Yeah, Dickens is almost infamous for his by-the-word payments -- but another important reason why many of novels of the 18th and 19th centuries are so long is because they were meant to fill time. They were read by people who didn't have radio, TV or the Internet and had no fast travel. They had a lot of spare time to fill, especially on days-long (or months-long, sometimes) journeys, and novels were meant to help bridge the gap between now and then.
This is also why many of the novels of that period are explicitly political, or filled with seemingly out-of-place essays -- novels were as much a mode of base communication as they were about story-telling. Austen and Bronte were both popular as part of early, pre-feminist women's movements; Hugo's clearly a French Republican, and many of his essays celebrate and elevate democracy and the working class. The personal experiences he litters "Les Mis" with, for example, are often history lessons in the evils of totalitarian governments (not that he had that word to describe them).
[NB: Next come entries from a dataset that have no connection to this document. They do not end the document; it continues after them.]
First-principles data

formula & space group & theory & result \\
\hline
tetragonal Nb₃TiMo₄ & P4/mmm & AM05 & calculated band gap 0.0 eV \\
tetragonal AgSO₄ & I4̄ & r2SCAN+D4 & cell volume per atom 13 A^3/atom \\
compound  symmetry  case  method  result
SbOI  Pnma  -  r²SCAN+rVV10  low-frequency dielectric constant 48
CsGaS2-mC16  -  temperature: 300  Boltzmann equation in PET-MAD, on a structure that the potential relaxed and DFT didn't  κ_C/(κ_P + κ_C) at 300 K (phonon BTE, ML potential) 6 %; MLIP-BTE ratio of four-phonon to total scattering for heat-conducting modes at T = 300 K 17 %; MFP below which phonons contribute 50% of κ_lat at 300 K (ML potential, BTE) 8.1 nm
CsNaPdSb2  Cmcm  -  r²SCAN+rVV10  volume per atom 31 Å3/atom
NH4GaF4  I-4c2  -  DFT-HSE06  calculated E_g (direct) 8.03 eV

Computed values

We ran PET-OMAD-S+D3(BJ) (machine-learned potential) on YScAl2N4 in R-3m and found that its E<sub>form</sub> is -1.65 eV/atom.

| Compound | Symmetry | Functional | Remark | Maximum zone-center phonon frequency (no LO-TO splitting) [1/cm] |
|---|---|---|---|---|
| Li9NS3 | Pm-3m | DFT (r2SCAN) | without LO-TO splitting | 592 |
| Ba2CaSe4Sn | P2/m | r2SCAN+rVV10 | without LO-TO splitting | 191 |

DFT results

TiSiSb [P4/nmm], (100) slab, film thickness 10.8 Å by HSE06 -> work function φ 4.31 eV
Cu2Al, (10-10) film, about 11 Å thick ({211} on the underlying cubic axes) by HSE06 -> work function φ 4.46 eV
GaAlNP [P3m1], neutral P-on-N antisite, 36-atom cell by PBEsol -> calculated energy separation between the highest filled and lowest empty states 0.000 eV
SnSSe, Sb on the S site in a sheet, 1 out of 12 by r²SCAN -> total magnetic moment per cell 1 Bohr magnetons, highest spin magnetic moment among all atomic sites 0.332 Bohr magnetons
ZnTe [R3̄m], two-dimensional crystal, number of layers: 2 by r²SCAN+D3(BJ) -> calculated E_gap 1.36 eV; vs lab value: bulk ZnTe (F-43m): band gap 2.26 eV
Zr₃CN₂ [P6̄m2], neutral C vacancy, 36-atom supercell, elemental reference states by PBEsol -> energy of formation 0.82 eV
TlLuPo₂ [R3̄m], (112̄0) slab, film thickness 4.4 Å by PET-MAD-S 1.6 (machine-learned potential) -> γ_surf 0.30 J m-2
ZrB12 [Fm-3m], (001) surface, 11.0 Å film by r²SCAN -> work function φ 5.31 eV
L21 SnNi₂Hf, (110) slab, film thickness 11.0 Å by optB86b-vdW -> work function φ 4.36 eV
Cd4ZnHgS3Te3 [Cm] by r²SCAN -> enthalpy of formation -0.55 eV per atom
Fe₅Cr₃V [Imm2] by PBEsol -> N(E) within ~0.4 eV of EF 1.134 states/eV per atom, spin polarisation of the electronic states near the Fermi level 26.98 %, highest spin magnetic moment among all atomic sites 2.048 Bohr magnetons, mixing energy relative to VCr₈ and VFe₈ in the I4/mmm structure 101.1 meV per atom
NiVLaP₂ [I4̄m2], (100) slab, film thickness 3.8 Å by r²SCAN -> mean nearest-neighbour (NN) spacing 2.373 angstrom, geometric slab thickness excluding atomic radii 4.493 angstrom, smallest interatomic separation 2.170 angstrom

Calculated properties

Compound & Symmetry & Case & lab value & Theory & Remark & Result \\
\hline
GeC₅ & P3m1, no. 156 & (112̄0) surface plane, 6.9 Å thick film & - & LDA & doubtful: it includes the strain energy of another functional's geometry & γ_surf 1.78 J/m2 \\
CoNaCs₂F₆ & R3̄m, no. 166 & - & - & r²SCAN & - & formation energy -2.77 eV atom⁻¹ \\
Ga2Al2As3Sb & R3m & (11-20) surface, 10.4 Å film & - & LDA & - & IP 5.04 eV \\
TaV4Cr & F-43m & Zr substituting for Ta, 1 in 4 & - & PBE & - & electronic density of states near the Fermi level (within about 0.4 eV) 0.843 states/eV per atom \\
Al2Ga2AsPSb2 & Pm & neutral Sb vacancy (site 2 of 2), 32-atom cell & - & rSCAN & doubtful: the moment doesn't fit the electron count, so bands are partly filled on this k-mesh & total magnetic moment per cell 0.667 μB; maximum site-projected spin moment 0.044 μB \\
Al₃NiRu & I4mm, no. 107 & (110) surface plane, 4.4 Å thick film & - & PBE & - & γ_surf 1.60 J/m2 \\
Pd₃Ca₂Ge & R3̄m, no. 166 & Zr incorporated on the Ca sublattice, 25% Zr-doped & - & LAK & - & electronic density of states near the Fermi level (within about 0.4 eV) 0.485 states/eV per atom \\
Ti2Ge2SeS & P4mm & neutral H interstitial, 24-atom cell & - & LDA & - & displacement d_max of the most displaced host atom 0.276 Å \\
SnKCsCl₆ & F4̄3m, no. 216 & - & - & PBEsol & - & θD^el 154.3 K \\
NiRuGe₂ & P4/mmm, no. 123 & - & - & PBE & - & formation energy -0.11 eV atom⁻¹ \\
cubic ScN & - & - & Debye temperature 721 K & PBE & doubtful & polycrystalline longitudinal elastic wave velocity vl 9.719 km s⁻¹; vt (polycrystal) 5.987 km s⁻¹; θD^el 872.0 K \\
zinc-blende SiGe & F-43m & - & Si0.5Ge0.5 (alloy, amorphous): optical gap 1.45 eV (film, hydrogenated a-Si,Ge:H, about 50 at.% Ge, glow discharge, Tauc plot) & LDA & - & theoretical E_gap 0.57 eV \\
GeSiCSn & P3m1, no. 156 & Sb incorporated on the Sn sublattice, 1/9 substitution & - & PBEsol & - & electronic density of states near the Fermi level (within about 0.4 eV) 0.145 states/eV per atom \\
Pt₃Ti₃Ge₂Si & P3m1, no. 156 & (112̄0) surface plane, 4.2 Å thick film & - & PBE & - & vacuum work function 4.05 eV \\
CoNi3 & I4/mmm & - & - & MEAM (force field) & - & elastic stiffness coefficient c44 126.1 GPa; Poisson's ratio (Voigt–Reuss–Hill average) 0.294; polycrystalline longitudinal elastic wave velocity vl 5.997 km s⁻¹; vt (polycrystal) 3.240 km s⁻¹; θD^el 484.3 K \\
W₂TaN₃ & P6̄2c, no. 190 & - & - & PBE & - & V/N 10.5 Å^3/atom \\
Simulation summary

With r2SCAN, against HSE06's band edges, we obtain for P$_{\mathrm{S}}$ in Al$_{6}$Cu$_{3}$Li$_{3}$S$_{13}$SeZn$_{2}$ in P1 an acceptor transition level relative to the valence band maximum of 0.39 eV and a deepest defect transition level, from the nearer of the VBM and CBM of 0.39 eV. With a hydrogen-like model (on r2SCAN's band mass), we obtain for interstitial H in BaNb2O4 in Pbcm (remark: a hydrogen-like estimate) an acceptor transition level relative to the valence band maximum of 0.04 eV and a deepest defect transition level, from the nearer of the VBM and CBM of 0.04 eV. Calculations on Zn$_{\mathrm{Ga}}$ in Ga$_{2}$N$_{4}$SnZn in Pc with r2SCAN, against HSE06's band edges yield an acceptor transition level relative to the valence band maximum of 0.22 eV and a deepest defect transition level, from the nearer of the VBM and CBM of 0.22 eV. Calculations on V$_{\mathrm{Li}}$ in In$_{2}$Li$_{2}$Mg$_{5}$O$_{9}$ in Cm with r2SCAN+rVV10, against HSE06's band edges yield an acceptor transition level relative to the valence band maximum of 1.52 eV and a deepest defect transition level, from the nearer of the VBM and CBM of 1.52 eV. Calculations on Al$_{\mathrm{Si}}$ in Ge$_{2}$N$_{4}$Si in R$\bar{3}$ with r2SCAN, against HSE06's band edges yield an acceptor transition level relative to the valence band maximum of 0.99 eV, a deepest defect transition level, from the nearer of the VBM and CBM of 0.99 eV, an E$_{peak}$ of the acceptor emission of 2.80 eV and a classical capture barrier of 2.62 eV. Calculations on Si on P's site in In2GaAlP4 in Pc with r2SCAN+rVV10, against HSE06's band edges yield an acceptor transition level relative to the valence band maximum of 0.18 eV, a deepest defect transition level, from the nearer of the VBM and CBM of 0.18 eV, an E$_{peak}$ of the acceptor emission of 2.03 eV and a classical capture barrier of 10.51 eV. Calculations on N$_{\mathrm{O}}$ in B$_{2}$Ge$_{2}$O$_{5}$ in C2/c with r2SCAN+rVV10, against HSE06's band edges (remark: relaxed again to an a axis 10% shorter than its try's) yield an acceptor transition level relative to the valence band maximum of 2.23 eV and a deepest-level depth for N of 2.23 eV. Calculations on As on Se's site in CaGeOSe2 in P212121 with r2SCAN+rVV10, against HSE06's band edges yield an acceptor transition level relative to the valence band maximum of 1.57 eV, a deepest defect transition level, from the nearer of the VBM and CBM of 1.57 eV, an E$_{peak}$ of the acceptor emission of 1.38 eV and a classical capture barrier of 1.09 eV. Calculations on K on Sr's site in Sr2GaTaO6 in I4/m with r2SCAN, against HSE06's band edges yield an acceptor transition level relative to the valence band maximum of 0.64 eV and a deepest defect transition level, from the nearer of the VBM and CBM of 0.64 eV.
Calculated properties

When GeHf3O8 (space group #47) is calculated with PBE, the orientationally averaged effective hole mass (harmonic average) is 2.126 m0.
When Mg3Zn2CdS3Se3 (space group #157) (uniaxially strained by +2.4% along [0001]) is calculated with PBEsol, the calculated E_gap is 1.63 eV.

{"compound": "quartz-type BAsO4", "space_group": "P3_121", "system": "B_i defect", "method": "r²SCAN with HSE06 band edges", "unpaired-spin count for q = +3": 0.00, "unpaired-spin count for q = +1": 0.00, "unpaired-spin count for q = 0": 1, "unpaired-spin count for q = -1": 0.00}
{"compound": "hafnium tin sulfide (HfSnS3)", "space_group": "Pnma", "system": "Sn_S defect, site 4c at 0.17 0.25 0.49", "method": "r²SCAN+rVV10 with HSE06 band edges", "remark": "further charges may be stable", "unpaired-spin count for q = +4": 0.00, "unpaired-spin count for q = +3": 1, "unpaired-spin count for q = +1": 1, "unpaired-spin count for q = -1": 1, "unpaired-spin count for q = -2": 0.00}
{"compound": "NbOF3", "space_group": "Cmcm", "system": "Va_O defect", "method": "r²SCAN+rVV10 with HSE06 band edges", "unpaired-spin count for q = +2": 0.00, "unpaired-spin count for q = +1": 1}
{"compound": "Rb3GePSe7", "space_group": "P-1", "system": "F_Se defect, site 2i at 0.46 0.08 0.28", "method": "r²SCAN+rVV10 with HSE06 band edges", "unpaired-spin count for q = +1": 0.00, "unpaired-spin count for q = 0": 1, "unpaired-spin count for q = -1": 0.00}
{"compound": "3C-SiC", "space_group": "F-43m", "system": "Ru_i defect", "method": "r²SCAN with HSE06 band edges", "remark": "further charges may be stable", "unpaired-spin count for q = +2": 0.00, "unpaired-spin count for q = +1": 1}
{"compound": "karrooite (MgTi2O5)", "space_group": "Cmcm", "system": "interstitial Mg", "method": "r²SCAN with HSE06 band edges", "remark": "further charges may be stable", "unpaired-spin count for q = +2": 0.00, "unpaired-spin count for q = +1": 1}
{"compound": "silver indium aluminum selenide (Ag2InAlSe4)", "space_group": "I-4", "system": "Sn_In defect", "method": "r²SCAN+rVV10 with HSE06 band edges", "unpaired-spin count for q = +1": 0.00, "unpaired-spin count for q = 0": 1, "unpaired-spin count for q = -1": 0.00}
{"compound": "Zn2TaN3", "space_group": "Cmc21", "system": "interstitial Ta", "method": "r²SCAN with HSE06 band edges", "remark": "further charges may be stable", "unpaired-spin count for q = +5": 0.00, "unpaired-spin count for q = +4": 1, "unpaired-spin count for q = +3": 0.00, "unpaired-spin count for q = +2": 1, "unpaired-spin count for q = +1": 0.00}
Calculated properties

HgSe₂Tl₂ (space group Pbam), (010) surface, 22.8 Å thin film / r2SCAN+rVV10 / electron affinity: 4.60 eV
O₄SiTi (space group P4̄2₁m), (001) surface, 5.7 Å thin film / revTPSS / electron affinity: 4.74 eV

I'm also of the mind that, as the novel progressed and authors sought to outdo their predecessors, they began whittling away at bits extraneous to the core message. I think that's generally an improvement -- it's better to say something important in a few words than a dozen interesting things in a 1,000. The "first" novel, "Don Quixote," is eminently readable, but it's massive -- there simply wasn't a concept of "this is too much." It was a new art form, the long-form written story, and the value of limiting one's self wasn't yet apparent.